The multidisciplinary project “Networks in ceramic: from potter wasps to 3D printing” which combines entomology, contemporary art, traditional ceramic work as well as scientific and technological research, will be presented on Tuesday 9 April at Palazzo Gavotti in Savona. In the morning, a preview of the project will be shown to students at schools, then there will be a press conference, followed by the official presentation to the public.
Everyone involved will be present to explain their contribution to the project: artists, ceramicists, entomologists and IT specialists. This will be followed by a guided tour of the installation in the Savona Ceramics Museum exhibition rooms to promote the wasps’ work, as well as to the space which houses the 3D printer. On this occasion we will also present the Ceramic Museum’s new laboratory to the public, which unites traditional clay work with the experimental, linked to the use of digital technology.
This project began with the observation of two particular types of wasp: the Sceliphron (more commonly known as mud daubers) and the Eumenes (potter wasps). Both are solitary types who build their nests in clay where they deposit their egg with a store of food for the larva. Devised to facilitate an exchange between diverse disciplines, “Networks in ceramic: from potter wasps to 3D printing” weaves together the work of different people and realities: from the wasp to the ceramic craftsman, the visual artist to the entomologist, to coding for a 3D printer which works the clay in ways inspired by these types of wasp. With nature as the starting point, we move through craftsmanship, contemporary art and science to reach a type of technology which imitates nature by using IT coding. By removing existing barriers between diverse fields of study, the aim of this project is also to reach a wide and diverse public.
“Networks in ceramic” started with ceramic artist Jorge Hernandez’s work Wasp’s Nest when he started collecting potter and mud dauber’s clay nests from all around the world years ago. To preserve them over time, make them less fragile and make them known to the public, Hernandez decided to fire them and show some of them at the Savona Ceramics Museum.

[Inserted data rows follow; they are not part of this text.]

DFT results

r²SCAN gives an O atom (neighbours Ga at 1.82 Å (which has 3 O), Ga at 1.89 Å (4 O), In at 2.11 Å (6 O); 2.33 Å from the defect) at an O vacancy (charge +1; the missing O was bonded to 1 In, 1 Ga and 2 Zn; nearest metals Ga at 1.8 Å, Zn at 2.1 Å, In at 2.3 Å, Zn at 2.7 Å and Ga at 3.5 Å) in InGaZnO4 (amorphous, quench rate = 270 K/ps) (remark: a learned potential made the glass; it may ionize in a larger cell; this form is never the stable one in HSE06) a net s spin on the atom (in its PAW sphere) of 0.007 electrons and a net p spin on the atom (in its PAW sphere) of 0.033 electrons.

FeCoPd4Ni10 in C2/m
functional: EAM (force field)
volume: 12.3 Å3/atom

Nb3W4Mo in P4/mmm, uniaxial [110] strain of -3%
functional: SCAN+rVV10
remark: doubtful
refractive index at 589 nm: 3.300

Mo3Mn2 in P4/mmm
functional: r2SCAN
remark: doubtful
mean density of states in a window of roughly ±0.2 eV centred on E_F: 0.951 states/eV per atom
spin polarization near the Fermi level: 42.03 %
largest on-site spin moment: 2.921 μB

lithium selenide in Pn-3m
functional: AM05
hole effective mass (harmonic mean over directions): 3.687 m0

HfPt2S2Se4 in P3m1, pressure: 1 GPa
functional: HSE12s
calculated E_g (direct): 1.459 eV

Sc2PdSi2 in C2/m, uniaxial [001] strain of +2.4%
functional: PET-OMAD-S (machine-learned potential)
energy difference ΔE with respect to the unstrained lattice: 4.327 meV atom⁻¹
stress along the uniaxial loading direction (positive for tension): 3.354 GPa

ordered Hf0.25Zr0.75S0.75Se1.25 in Cm, pressure: 4 GPa
functional: r2SCAN+D3(BJ)
volume: 22.3 Å3/atom

Ag5Al2 in I4/mmm, pressure: 2.5 GPa
functional: rSCAN
reflectance at 589 nm: 67.20 %
refractive index at 589 nm: 1.708
absorption index k at 589 nm: 3.674
refractive index at 193 nm: 1.004
absorption index k at 193 nm: 1.300

MgGeO3 in Pbca, -2.25% biaxial strain in the (001) plane
functional: LDA
hole effective mass (harmonic mean over directions): 6.261 m0

barium yttrium tantalate in P4/mmm
functional: MACE-MPA-0 (machine-learned potential)
G_VRH: 70.15 GPa
Young's modulus (Voigt–Reuss–Hill average): 177.6 GPa
C11: 253.2 GPa
C12: 75.98 GPa
C13: 62.56 GPa
C33: 232.6 GPa

Ba2AlAgO4 in P4/mmm
functional: r2SCAN
volume: 15.7 Å3/atom

Mo2Co3Si4 in Imm2
functional: r2SCAN
ΔH_f: -0.29 eV per atom

PdF2-type cobalt fluoride, FM configuration
functional: r2SCAN-L
volume: 10.4 Å3/atom
measured: CoF2 (P42/mnm): volume = 11.69 Å³/atom (diffraction)

WMo2Ni2 in I4mm, uniaxial [001] strain of -2.4%
functional: r2SCAN
a: 3.149 angstrom
lattice parameter c: 13.60 angstrom
density ρ: 12.14 g/cm3
average nearest-neighbor distance: 2.513 angstrom
distance from nickel to the closest atom in its first coordination shell: 2.464 angstrom
maximum first-shell bond length around nickel: 3.149 angstrom

MoFe5 in P-62m
functional: EAM (force field)
C11: 76.65 GPa
C12: 222.6 GPa
C13: 51.93 GPa
C33: 202.0 GPa
C44: 15.31 GPa

neptunium trichloride in P6_3/m
functional: HSE06+SOC
magnetization M: 0.92 Bohr magnetons per atom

clean TiN(100) surface, surface Ti atom (bonded to 5 N, and to C of the adsorbate; 0.1 Å below the adsorbate-free surface's top heavy atom; one of 2 alike) beside intact adsorbed AlMe3, coverage 0.86 per nm² / r2SCAN+rVV10 / minimum Ti–N bond length: 2.06 angstrom / longest Ti–N bond: 2.19 angstrom / surface–adsorbate Ti–C bond length: 2.62 angstrom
Simulation summary

4H-CSi, Pb(Si) center, 4H polytype, hexagonal (h) Si site, neutral, 1e20 defects/cm³, averaged over directions
functional: r²SCAN + T-matrix and Boltzmann transport
remark: this method missed its lab check
lattice thermal conductivity at 300 K (with only the defect's mass change): 134 W/(m K)
lattice thermal conductivity at 300 K (with only the defect's force-constant change): 317 W/(m K)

LiTlAlF5 (space group Cc), element: Al by r²SCAN → principal component of the electric field gradient at the aluminum nucleus 2.62 10²¹ V/m², field-gradient asymmetry (V_xx − V_yy)/V_zz at the Al nucleus 0.35, C_Q(²⁷Al) 9.30 MHz, max. ν_NQR(²⁷Al) 2.73 MHz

Calculated properties

[r²SCAN+SOC] Sc4GaAlN2 (No. 187), (11-20) surface plane, 4.8-Å-thick slab (remark: doubtful: it includes the strain energy of another functional's geometry): E_surf = 1.63 J/m²
[r²SCAN+rVV10] Co2Cu5 (I4/mmm), (101) surface, 10.0 Å film (remark: doubtful: it includes the strain energy of another functional's geometry): E_surf = 2.35 J/m²
[PET-OMAD-S (machine-learned potential)] Hf2MoIn (No. 123), (110) surface plane, 9.7-Å-thick slab: E_surf = 1.83 J/m²
[r²SCAN+SOC] SrPd2Sb (No. 62), (010) surface plane, 10.6-Å-thick slab (remark: doubtful: it includes the strain energy of another functional's geometry): E_surf = 1.03 J/m²
[PBEsol] Ir3CoSi2 (No. 26), (110) surface plane, 3.5-Å-thick slab: E_surf = 2.62 J/m²
[HISS] Ga3Al2P5 (No. 44), (100) surface plane, 5.8-Å-thick slab (remark: doubtful: it includes the strain energy of another functional's geometry): E_surf = 1.08 J/m²
[vdW-DF2] Cs3Au2Br (P4/mmm), (110) surface, 11.9 Å film (remark: doubtful: it includes the strain energy of another functional's geometry): E_surf = 0.22 J/m²
[PBEsol] SrCaAg (No. 107), (100) surface plane, 9.5-Å-thick slab: E_surf = 0.67 J/m²
[HSEsol] Cs2CeI6 (No. 225), (111) surface plane, 13.6-Å-thick slab (remark: doubtful: it includes the strain energy of another functional's geometry): E_surf = 0.05 J/m²
[rev-vdW-DF2] Sc3Sn (No. 221), (111) surface plane, 10.3-Å-thick slab (remark: doubtful: it includes the strain energy of another functional's geometry): E_surf = 1.24 J/m²
[WC] Ga3Al2PAs4 (No. 8), (010) surface plane, 8.0-Å-thick slab (remark: doubtful: it includes the strain energy of another functional's geometry): E_surf = 0.80 J/m²
[HSE06] YPo (No. 225), (001) surface plane, 15.6-Å-thick slab (remark: doubtful: it includes the strain energy of another functional's geometry): E_surf = 0.10 J/m²
[r²SCAN] BaTiV2O8 (No. 12), (110) surface plane, 14.1-Å-thick slab (remark: doubtful: the cell isn't fully relaxed): E_surf = 1.51 J/m²
[vdW-DF-C09] Lu2Pt (Pnma), (010) surface, 9.2 Å film (remark: doubtful: it includes the strain energy of another functional's geometry): E_surf = 1.59 J/m²
[WC] Ta6Mo5Co (Immm), (001) surface, 20.2 Å film (remark: doubtful: it includes the strain energy of another functional's geometry): E_surf = 3.20 J/m²
[HSE06] MgHfO3 (No. 148), (10-11) surface plane, 8.7-Å-thick slab: E_surf = 1.55 J/m²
DFT results

Crystal  Space group  Method  Remark  Volume per atom [A^3/atom]  measured
TaMoRuRh5  Amm2  DFT-r2SCAN  -  14.2  -
orthorhombic AlAu  Pnma, orthorhombic  DFT-PBEsol  -  17.1  -
monoclinic Ge₂SbTe₃  P2₁/m, monoclinic  rVV10  -  31.8  -
tetragonal Rh₂TaHf₃  P4/mmm, tetragonal  DFT-r2SCAN  -  18.0  -
tetragonal RbCl₂  I4/mmm, tetragonal  MACE-MPA-0 (machine-learned potential)  -  38.3  -
monoclinic MnCrTi₂O₈  Cm, monoclinic  DFT-r2SCAN  -  11.3  -
cubic GaTi₃  Pm3̄m, cubic  r2SCAN+SOC  -  16.1  GaTi3 (P63/mmc): volume 16.54 Å³/atom (diffraction)
tetragonal ZnAgPS₄  I4̄, tetragonal  WC  -  21.5  ZnAgPS4 (Pna21): volume 20.59 Å³/atom (diffraction)
tetragonal PdFeNb₂  P4/mmm, tetragonal  MACE-MPA-0 (machine-learned potential)  -  15.7  -
monoclinic ordered InTe₀.₅Se₀.₅  Cm, monoclinic  rVV10  doubtful: it relaxed to a cell whose proportions differ from the given one's by over 8%  31.0  -
rhombohedral Zn₃Be₂Se₅  R3m, rhombohedral  MACE-MPA-0 (machine-learned potential)  -  21.2  -
tetragonal ordered Ga₀.₅Al₀.₅Sb  I4̄2d, tetragonal  DFT-r2SCAN  -  29.2  -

DFT results

* Y₂Pd₂Ga (Immm): r²SCAN plasma frequency 4.08 eV, Fermi-surface rms average of vF 4.96 ×10⁵ m/s, product of resistivity and mean free path 16.1 ×10⁻¹⁶ Ω m², minimum plasma energy ħω_p 2.55 eV, Drude plasma energy (maximum over directions) 5.25 eV, best-axis ρλ 11.2 ×10⁻¹⁶ Ω m²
[ωB97M-V//ωB97X-D3(BJ)] gas-phase dissociative ionization e⁻ + Ta(SiMe3)F4 → TaF4 + SiMe3⁺ + 2 e⁻ (remark: not checked against measurements): thermochemical threshold energy at 0 K = 8.61 eV
[B2GP-PLYP-D3(BJ)//ωB97X-D3(BJ)] gas-phase dissociative ionization e⁻ + Zr(NEt2) → Zr + NEt2⁺ (rearranged) + 2 e⁻ (remark: not checked against measurements; a ground state's spin is unsure; an atom's spin-orbit lowering may be too small): thermochemical threshold energy at 0 K = 8.57 eV
[ωB97M-V//ωB97X-D3(BJ)] gas-phase dissociative electron attachment e⁻ + ZnMe(NCO) → ZnMe + NCO⁻ (remark: not checked against measurements): thermochemical threshold energy at 0 K = 1.12 eV
[ωB97M-V//ωB97X-D3(BJ)] the gas-phase dissociative ionization e⁻ + C6F14 → n-C3F7⁺ + n-C3F7 + 2 e⁻, parent molecule: perfluorohexane: thermochemical threshold energy at 0 K = 12.69 eV
[CCSD(T)//ωB97X-D3(BJ)] gas-phase ion-pair formation e⁻ + WMe4 → WMe3⁺ + CH3⁻ + e⁻ (remark: not checked against measurements; a ground state's spin is unsure): thermochemical threshold energy at 0 K = 9.87 eV
[r2SCAN-D4//ωB97X-D3(BJ)] gas-phase electron-impact dissociative ionization e + NiCl(OH) → Ni(OH)⁺ + Cl + 2e (remark: not checked against measurements): thermochemical threshold energy at 0 K = 12.78 eV
[r2SCAN-D4//ωB97X-D3(BJ)] the gas-phase dissociative electron attachment e⁻ + TaBr → Ta⁻ + Br (remark: not checked against measurements; includes a large, rough spin-orbit shift; a ground state's spin is unsure; an atom's spin-orbit lowering may be too small): thermochemical threshold energy at 0 K = 3.54 eV
[CCSD(T)//ωB97X-D3(BJ)] gas-phase dissociative ionization e⁻ + TeHPh → TeH + Ph⁺ + 2 e⁻ (remark: not checked against measurements): thermochemical threshold energy at 0 K = 10.92 eV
CSe2 in Pa-3
functional: MS-PBEl
calculated band gap: 2.60 eV

MnAgCu2 in R-3m
functional: OFR2
calculated band gap: 0.00 eV

MgZrPdCd in F-43m
functional: r2SCAN meta-GGA
calculated band gap: 0.00 eV

MgCdZnSnS4 in I-4
functional: r2SCAN meta-GGA
calculated band gap: 1.18 eV

Tl2GeSe3 in P-1
functional: SOGGA
calculated band gap: 0.80 eV
experiment: band gap = 1.7 eV (triclinic)

Sr4Pd8Bi3Sb in Fmm2, +3% biaxial strain in the (010) plane
functional: DFT (PBEsol)
calculated band gap: 0.00 eV

VW3S4Se4 in Imm2
functional: PBEsol+DMFT
calculated band gap: 0.00 eV

Ag7Au in C2/m, on the lattice of Ag7Cu
functional: HSE06 hybrid DFT
calculated band gap: 0.00 eV

Rb2Sb2TeSe3 in P1
functional: B3LYP
calculated band gap: 2.40 eV

W2SSe2Te in P3m1, +1.6% biaxial strain in the (0001) plane, other dimensions held
functional: GLLB-SC
calculated band gap: 0.65 eV

TaTi5Pt2 in P-4m2
functional: r2SCAN meta-GGA
calculated band gap: 0.00 eV

NiAuCuIn in F-43m
functional: HSE06 hybrid DFT
calculated band gap: 0.00 eV

Sb2SeTe2 in R3m
functional: DFT-LDA
calculated band gap: 0.24 eV
experiment: Sb2SeTe2 (alloy, R-3m): band gap = 0.38 eV (4.2 K, infrared transmission)

Re6CoNi in P-6m2
functional: r2SCAN meta-GGA
calculated band gap: 0.00 eV

Te in P3121
functional: HSE06 hybrid DFT
calculated band gap: 0.98 eV
experiment: band gap = 0.33 eV

BaPb in P-1
functional: r2SCAN meta-GGA
calculated band gap: 0.00 eV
PET-MAD-S 1.6 (machine-learned potential) run on SbO2 in Fm-3m finished: bulk modulus = 198 GPa; vs measured: SbO2 (β): bulk modulus = 105 GPa
PBEsol run on stannite Cu2ZnSnS4 finished: bulk modulus = 80 GPa; vs measured: Cu2ZnSnS4 (ordered kesterite, I-4): bulk modulus = 74 GPa (300 K, high-pressure powder XRD)
SevenNet-l3i5 (machine-learned potential) run on PbGe7 in Pmm2 finished: bulk modulus = 53 GPa
r²SCAN run on face-centered cubic Pt finished: bulk modulus = 266 GPa; vs measured: bulk modulus = 280.1 GPa (single crystal, adiabatic)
First-principles data

reaction Ti(CH3)(a) → Ti(CH2)(a) + H(a) on Al-terminated γ-TiAl(110) by optB88-vdW//rev-vdW-DF2 (remark: this method puts whole depositions too far uphill) => reaction energy (each species adsorbed separately) -0.25 eV
Al (Fm-3m, No. 225), Al-site Sn at the (111) ISF by r2SCAN (VASP) (remark: this method missed its lab check) => change in the fault energy per 1% of sites (estimated for a dilute random solution) -4.3 mJ/m²
Zr5Sb3S (P63/mcm, No. 193), r²SCAN geometry by LAK => mean Fermi velocity 3.97 ×10⁵ m/s
the gas-phase reaction MoCl5(SMe2) → MoCl5 + Me2S by ωB97M-V//PBE0-D3(BJ) (remark: this method missed its lab check) => bond dissociation enthalpy at 298 K 79.8 kJ/mol, Gibbs energy of reaction at 298 K and 1 bar 31 kJ/mol, Gibbs energy of reaction at 500 K and 1 bar -3 kJ/mol, Gibbs energy of reaction at 700 K and 1 bar -36 kJ/mol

[PBEsol] Ta2PtAl3 (P63/mmc): DOS within ~0.4 eV of EF = 0.381 states/eV per atom, arithmetic mean of the Voigt and Reuss shear moduli = 114.9 GPa, aggregate Young's modulus Y (VRH) = 287.0 GPa, elastic constant C11 = 333.9 GPa, elastic constant C12 = 96.94 GPa, elastic constant C13 = 122.2 GPa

compound; symmetry; theory; result
monoclinic AgAu2CuS8; P2, monoclinic; HSE06; "median energy of optical excitations 3.732 eV; ΔE_mix vs. P2/c AuAgS4 and P2/c AuCuS4 13.16 meV atom⁻¹"
rhombohedral cadmium metastannate (CdSnO3); R-3c, rhombohedral; HSE06; median energy of optical excitations 10.22 eV
monoclinic Ge6S2SeSn4Te7; Pm, monoclinic; MVS; median energy of optical excitations 1.854 eV
rhombohedral MgO3Pt; R3c, rhombohedral; r2SCAN; median energy of optical excitations 4.099 eV
orthorhombic S4Sb4Se4Si; Imm2, orthorhombic; MS2; "median energy of optical excitations 3.550 eV; ΔE_mix vs. F-43m Sb4SiSe8 and F-43m Sb4SiS8 4.077 meV atom⁻¹"
andalusite-type Al2GeO5; -; HSE06; median energy of optical excitations 14.01 eV
cubic HfLi4Pb4Rh4Ti3; P-43m, cubic; r2SCAN; "median energy of optical excitations 2.716 eV; ΔE_mix vs. F-43m LiHfRhPb and F-43m LiTiRhPb 1.179 meV atom⁻¹"
triclinic NaO5PTe; P-1, triclinic; r2SCAN; median energy of optical excitations 9.200 eV
CsNa5As2; P3m1; HSE06; median energy of optical excitations 3.135 eV
MgAs3P; Pc; SCAN+rVV10; median energy of optical excitations 4.048 eV
triclinic AsO8PZn3; P1, triclinic; DD-r2SCANH; median energy of optical excitations 14.61 eV
monoclinic PtS8TiZr2; P2/m, monoclinic; MS-PBEl; median energy of optical excitations 3.301 eV
orthorhombic AgH4K3; Imm2, orthorhombic; r2SCAN; median energy of optical excitations 5.324 eV
Sr2Te5Se; Cmm2; HSE06+BSE; median energy of optical excitations 3.499 eV
orthorhombic Ag2GeS3; Cmc2_1, orthorhombic; HSE06; median energy of optical excitations 6.524 eV
LaScVAsO8; I-4m2; r2SCAN; "median energy of optical excitations 7.890 eV; ΔE_mix vs. I-4m2 Sc2VAsO8 and I-4m2 La2VAsO8 45.59 meV atom⁻¹"
orthorhombic Ag2SSnTe2; Cmc2_1, orthorhombic; r2SCAN; median energy of optical excitations 3.081 eV
2H-germanium; -; mBJ; median energy of optical excitations 3.685 eV
monoclinic SiSn; P2_1, monoclinic; optB88-vdW; median energy of optical excitations 1.783 eV
monoclinic Ag2Al2SSe3; C2, monoclinic; HSE06; median energy of optical excitations 6.844 eV
orthorhombic BaBiCuS3; Cmcm, orthorhombic; r2SCAN; median energy of optical excitations 4.690 eV
monoclinic AgCuLi10O8; C2/m, monoclinic; G0W0+BSE; median energy of optical excitations 7.375 eV
monoclinic Cd3Hg3Mg4S2Se8; Pm, monoclinic; M06-SX; median energy of optical excitations 6.200 eV
SiGeO4; I-4; PBEsol; "median energy of optical excitations 11.19 eV; ΔE_mix vs. I-42d SiO2 and I-42d GeO2 12.33 meV atom⁻¹"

The nest installation is accompanied by the video work Sono Vespa (I Am Wasp) by artist, Simonetta Fadda. This work shows the geometry of the architecture, made up of concentric circles, types of spirals, like the movements of the wasps in flight. This is why the video is made up of a series of approaches and infractions: the video camera roams on the surface and tries to enter narrow openings, then our gaze founders among the matter being observed, blurring into it.
Science, art and ceramics meet in the project through the involvement of entomologist Michael Ohl, curator at the Berlin Natural History Museum and specialist in this type of insect. Invited by the Ceramics Museum to represent the wasp, Ohl will explain their features and characteristics, as well as their method of using clay to build their nests.
The 3D printer is a recent addition to the museum’s new workshop; it was made by Wasp, the Italian company which takes its name from the wasps who work the clay. After watching the insects at work, and realising that no human could possibly replicate this, Wasp’s founders decided to make printers which used the working methods of the wasps.
Facilitated by Museum director Tiziana Casapietra, the presentation of “Networks in ceramic” will allow all involved to explain their contribution to the project which is based around the varied viewpoints — ceramic, artistic, scientific and technological — of the clay product of a common wasp.